It’s not like India was waking up to badminton. If anything India was just waking up to Sindhu. Indians had made Olympic finals of other sports before. But unless you were a kid who was suddenly inspired to win medals for the country, it’s unlikely that watching Abhinav Bindra or Sushil Kumar sent you running to the closest shooting range or akhara to get better acquainted with the sport you just watched a fellow Indian win at. Here, we all had a latent comprehension of badminton and also the incredibly tough Spanish challenge that lay ahead.

It’s safe to say that India was holding its bated breath for Sindhu’s final, which kept getting delayed thanks to the never-ending men’s doubles bronze medal match. And India screamed in unison as she edged back from a deficit to win the first game. A badminton final was evincing cricket-like craze. The crowd was with Sindhu. Not just because she was the underdog, and that Indian fans outnumbered the Spaniards. Her decision to wear yellow, a colour that Brazilians have grown up supporting, played its part too.

But there’s a reason Marin has been the unchallenged numero uno in badminton over the last year or so. It’s her ability to soak in pressure and to come back. It’s this ability that has helped her conquer the Chinese and pretty much the world. Though her nerves did show in the opening game, she overcame them even if her penchant for the on-court histrionics did make her immediately unpopular all across India.

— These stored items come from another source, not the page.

DFT-PBEsol run on Co2Ir3Zn3 (Pmmn, #59), 2/2 superlattice (remark: doubtful) finished: average distance d_avg from Zn to the 12 nearest atoms = 2.637 Å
compound	system	functional	remark	net Mo growth per cycle at 400 °C [atoms/nm²]
thermal ALD of Mo on Mo(110) from MoO2I2, then Al(CH3)3	doses: 10 Pa for 2 s then 100 Pa for 10 s, with 5 s purges	a mean-field microkinetic model on r2SCAN+rVV10//rev-vdW-DF2 (worse than guessing on published processes)	this model missed its lab check; saturation is unsure, as dense layers rebuild the surface; no growth of Mo, with solid Al2O3 favoured; that may be false, as this functional puts deposition too far uphill; not yet steady	0.018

Crystal	Symmetry	System	Functional	Result
Bi7CoSb24S48	P1, no. 1	-	r²SCAN+rVV10	bulk modulus K 28 GPa
Bi23AlGe2O40	P1, no. 1	-	r²SCANh	formation energy per atom -1.39 eV per atom
Pb4(CO3)Cl6·H2O	P21/m, no. 11	-	HSE06 hybrid DFT	calculated smallest direct gap 4.70 eV
Cd32O30(O2)F	R-3m, no. 166	spin-paired calculation	r2SCAN meta-GGA	mean atomic volume 13.1 Å³/atom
Simulation summary

Task: estimate the r2SCAN+U result for NiIrSbO<sub>6</sub> (space group P4<sub>2</sub>nm).
Answer: maximum sphere-projected spin moment 1.67 μ_B and energy change from the most favourable altermagnetic order to the most favourable competing order -28 meV per magnetic atom

Q: What does r2SCAN+U+rVV10 give for Tl<sub>2</sub>CoI<sub>4</sub> (space group P2<sub>1</sub>/m)?
A: The maximum sphere-projected spin moment is 2.57 μ_B.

[r2SCAN meta-GGA] Al3GaO6 (P-1, #2): elastic constant (C11) = 401 GPa, elastic constant (C12) = 69.2 GPa, elastic constant (C13) = 170 GPa, elastic constant (C22) = 406 GPa, elastic constant (C23) = 124 GPa, elastic constant (C33) = 273 GPa
[r2SCAN meta-GGA] CoMnN2 (I-42d, #122): elastic constant (C11) = 217 GPa, elastic constant (C12) = 157 GPa, elastic constant (C13) = 142 GPa, elastic constant (C33) = 216 GPa, elastic constant (C44) = 84.3 GPa, elastic constant (C66) = 82.8 GPa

1. BN (F-43m), at 300 K: r²SCAN κ_L 850 W/(m K), κ_L (isotopically pure) 1900 W/(m K), lattice thermal conductivity including grain-boundary scattering (100 nm grains) 220 W/(m K), lattice thermal diffusivity 380 mm²/s, C_V/V 2.25 MJ/(m³ K), heat-capacity-weighted anharmonic linewidth-to-frequency ratio in percent 0.042; vs experiment: thermal conductivity = 6 W/(cm K) (cubic, polycrystal)
2. Ba4P4Sn (P42/nmc, No. 137), at 300 K: r²SCAN+rVV10 κ_L,a 1.7 W/(m K), lattice thermal conductivity along the b axis 1.7 W/(m K), lattice thermal conductivity along [001] 1.7 W/(m K)
3. bismuthinite (Bi2S3) (Pnma), at 300 K: r²SCAN+rVV10 lattice thermal conductivity along the b axis 2.3 W/(m K); vs experiment: thermal conductivity = 0.021 W/(cm K)
4. barium bismuth oxyborate (P21/m, No. 11), at 300 K: r²SCAN κ_L,a 1.2 W/(m K), lattice thermal conductivity along the b axis 3.6 W/(m K), lattice thermal conductivity along [001] 2.4 W/(m K)
5. lithium pentaferrite (P4332, No. 212), at 600 K: r²SCAN+U κ_L 6.3 W/(m K), κ_L (isotopically pure) 6.3 W/(m K), lattice thermal conductivity including grain-boundary scattering (100 nm grains) 3.7 W/(m K), lattice thermal diffusivity 1.7 mm²/s, C_V/V 3.70 MJ/(m³ K), heat-capacity-weighted anharmonic linewidth-to-frequency ratio in percent 5.3
6. O7P2Ru (P-1, No. 2), at 600 K: r²SCAN κ_L 3.8 W/(m K), κ_L (isotopically pure) 3.8 W/(m K), lattice thermal conductivity including grain-boundary scattering (100 nm grains) 3.0 W/(m K), lattice thermal diffusivity 1.3 mm²/s, C_V/V 2.81 MJ/(m³ K), heat-capacity-weighted anharmonic linewidth-to-frequency ratio in percent 2.9
7. LaOSe (Cmce, No. 64), at 600 K: r²SCAN κ_L 1.5 W/(m K), κ_L (isotopically pure) 1.5 W/(m K), lattice thermal conductivity including grain-boundary scattering (100 nm grains) 1.3 W/(m K), lattice thermal diffusivity 0.76 mm²/s, C_V/V 1.92 MJ/(m³ K), heat-capacity-weighted anharmonic linewidth-to-frequency ratio in percent 7.3
8. CuMnO3 (P-1, No. 2), at 600 K: r²SCAN+U κ_L,a 7.4 W/(m K), lattice thermal conductivity along the b axis 7.2 W/(m K), lattice thermal conductivity along [001] 6.7 W/(m K)
9. Ba3MnNb2O9 (P-3m1), at 300 K: r²SCAN+U κ_L,a 3.9 W/(m K), lattice thermal conductivity along the b axis 3.9 W/(m K), lattice thermal conductivity along [001] 3.2 W/(m K)
10. Na2O6Pt2Zn (C2/m, No. 12), at 300 K: r²SCAN κ_L 7.9 W/(m K), κ_L (isotopically pure) 8.0 W/(m K), lattice thermal conductivity including grain-boundary scattering (100 nm grains) 5.4 W/(m K), lattice thermal diffusivity 3.0 mm²/s, C_V/V 2.68 MJ/(m³ K), heat-capacity-weighted anharmonic linewidth-to-frequency ratio in percent 2.0
11. NiPdO3 (R-3), at 600 K: r²SCAN+U κ_L,a 12 W/(m K), lattice thermal conductivity along the b axis 12 W/(m K), lattice thermal conductivity along [001] 9.1 W/(m K)
12. Mg2Mo3O8 (P63mc, No. 186), at 600 K: r²SCAN+U κ_L,a 10 W/(m K), lattice thermal conductivity along the b axis 10 W/(m K), lattice thermal conductivity along [001] 5.4 W/(m K)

{"compound": "Mg2CdZn2S5 (magnesium cadmium zinc sulfide)", "space_group": "I-4m2", "system": "(100) surface, thickness t = 3.9 Å", "method": "r2SCAN+D3(BJ)-ATM", "surface energy per unit area [J/m2]": 0.58}
{"compound": "TiTa5W6", "space_group": "Immm", "system": "(001) surface, 13.6 Å film", "method": "HSE06", "remark": "doubtful: it includes the strain energy of another functional's geometry", "surface energy per unit area [J/m2]": 3.12}
{"compound": "V2MoAu", "space_group": "P4/mmm", "system": "(110) surface, 8.8 Å film", "method": "PET-OMat-S (machine-learned potential)", "surface energy per unit area [J/m2]": 1.92}
{"compound": "Ag3Zn3Al intermetallic", "space_group": "P6_3/m", "system": "(0001) surface, thickness t = 6.7 Å", "method": "r²SCAN", "surface energy per unit area [J/m2]": 0.92}
{"compound": "CoCuIn3 intermetallic", "space_group": "P3m1", "system": "(11-20) surface, thickness t = 8.8 Å", "method": "SevenNet-0 (machine-learned potential)", "surface energy per unit area [J/m2]": 0.66}
{"compound": "SrCaAg intermetallic", "space_group": "I4mm", "system": "(100) surface, thickness t = 9.5 Å", "method": "r2SCAN+rVV10", "remark": "doubtful: it includes the strain energy of another functional's geometry", "surface energy per unit area [J/m2]": 0.73}
{"compound": "TaPt2Si3 (tantalum platinum silicide)", "space_group": "Pmc2_1", "system": "(010) surface, thickness t = 9.3 Å", "method": "MACE-MPA-0 (machine-learned potential)", "surface energy per unit area [J/m2]": 2.27}
{"compound": "YScInAl", "space_group": "F-43m", "system": "(110) surface, 12.5 Å film", "method": "PBEsol", "surface energy per unit area [J/m2]": 1.16}
{"compound": "IrCoNi2Al4 intermetallic", "space_group": "I4mm", "system": "(100) surface, thickness t = 6.0 Å", "method": "r²SCAN", "surface energy per unit area [J/m2]": 2.02}
{"compound": "NaLi2LaP2", "space_group": "P-3m1", "system": "(11-20) surface, 10.7 Å film", "method": "HSE06", "surface energy per unit area [J/m2]": 0.93}
{"compound": "HgBiAs (mercury bismuth arsenide)", "space_group": "P3m1", "system": "(11-20) surface, thickness t = 8.2 Å", "method": "r2SCAN+SOC", "remark": "doubtful: it includes the strain energy of another functional's geometry", "surface energy per unit area [J/m2]": 0.22}
{"compound": "MoRh3Al2 intermetallic", "space_group": "P4/mmm", "system": "(110) surface, thickness t = 8.1 Å", "method": "PBEsol", "surface energy per unit area [J/m2]": 2.46}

Simulation summary

Q: What does r²SCAN give for cubic Y3ScCu4 (space group Im-3m)?
A: The compression modulus is 79 GPa.

Task: estimate the LDA result for cubic AlIn3N4 (space group P-43m).
Answer: compression modulus 158 GPa

Task: estimate the r²SCAN result for cubic CsNbO3 (space group Pm-3m).
Answer: compression modulus 182 GPa

Q: What does MACE-MPA-0 (machine-learned potential) give for monoclinic In4GaAs3Sb2 (space group Cm)?
A: The compression modulus is 46 GPa.

Task: estimate the GGA-PBEsol result for LiCa3MgB3N6 (space group R-3m).
Answer: compression modulus 95 GPa

Task: estimate the PET-OMAD-S (machine-learned potential) result for monoclinic YScIn2N4 (space group C2/m).
Answer: compression modulus 173 GPa

Q: What does PET-OMat-S (machine-learned potential) give for Ag2InGaTe4 (space group I-4)?
A: The compression modulus is 38 GPa.

Task: estimate the GGA-PBEsol result for tetragonal KNa5Au2O2 (space group I4/mmm).
Answer: compression modulus 32 GPa

Task: estimate the GGA-PBE result for TiMoN2 (space group P-3m1).
Answer: compression modulus 312 GPa

Task: estimate the PET-MAD-S 1.6 (machine-learned potential) result for cubic CsCdCl3.
Answer: compression modulus 34 GPa

Q: What does PET-OMAD-S (machine-learned potential) give for cubic Sr3CaPb12 (space group Im-3m)?
A: The compression modulus is 38 GPa.

Q: What does rev-vdW-DF2 give for CsRbCd2Br6 (space group Fm-3m)?
A: The compression modulus is 28 GPa.

Task: estimate the SevenNet-0 (machine-learned potential) result for hexagonal Nb2CO (space group P-6m2).
Answer: compression modulus 243 GPa

Task: estimate the PBE+D3(BJ) result for Mo4S7Se (space group P3m1).
Answer: compression modulus 61 GPa

Task: estimate the SevenNet-0 (machine-learned potential) result for rhombohedral MgZnSe2 (space group R3m).
Answer: compression modulus 51 GPa

Q: What does GGA-PBEsol give for L12 PdPt3?
A: The compression modulus is 269 GPa.

Q: What does GFN1-xTB (tight binding) give for monoclinic Nb2Mo2Se3S3 (space group Pm)?
A: The compression modulus is 65 GPa.

Q: What does PET-MAD-S 1.6+D3(BJ) (machine-learned potential) give for rhombohedral Ga5P2As2Sb (space group R3m)?
A: The compression modulus is 67 GPa.

Q: What does PBE+D3(BJ) give for cubic Sr6SnPbO2 (space group Fm-3m)?
A: The compression modulus is 48 GPa.

Task: estimate the PET-MAD-S 1.6 (machine-learned potential) result for zinc-blende GaAs (space group F-43m).
Answer: compression modulus 63 GPa
Measurements on it find a bulk modulus of 74.8 GPa (zincblende).

Task: estimate the PET-OMat-S (machine-learned potential) result for WMoGe2Si2 (space group P4mm).
Answer: compression modulus 182 GPa

Q: What does GGA-PBEsol give for trigonal ScNi2Al3 (space group P-3m1)?
A: The compression modulus is 121 GPa.

Q: What does SevenNet-0 (machine-learned potential) give for trigonal Cu2InAlO4 (space group P-3m1)?
A: The compression modulus is 139 GPa.

Q: What does SevenNet-0 (machine-learned potential) give for monoclinic RuNiGeSi (space group P2_1)?
A: The compression modulus is 150 GPa.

As Aparna explains it, she beat Sindhu at her own game. If Sindhu was too fast to handle for all her other opponents, against Marin she was just that little bit behind the pace. And she could never recover. “Sindhu actually had to reverse her tactics a bit, try to slow down the game. But she just couldn’t match up with the pace,” says Aparna. Her gesture of going across and congratulating Marin. Tucking her racquet away, endeared her to the world and get the coach to stand atop a chair and prompt her to smile and bite the medal while he shot videos.

Later that Rio evening, the coach would allow the long-heldback indulgences – junk food. Chocolates and icecream should follow. The silver medallist, who can count Rajnikanth as one of her fans after he tweeted his congratulations, will remain a little should she meet her favourites – Mahesh Babu and Hrithik Roshan, or the Bahubali stars – Prabhas and Anushka Shetty. But the poise will never leave her. Amidst all that celebration of aggression – rehearsed and re-enacted – the original Sindhu poise, that calm pursuit of a medal will shine through brighter than Marin’s gold. They might’ve taught her to scream, but the silent resolve – that always was the bedrock of Sindhu’s success.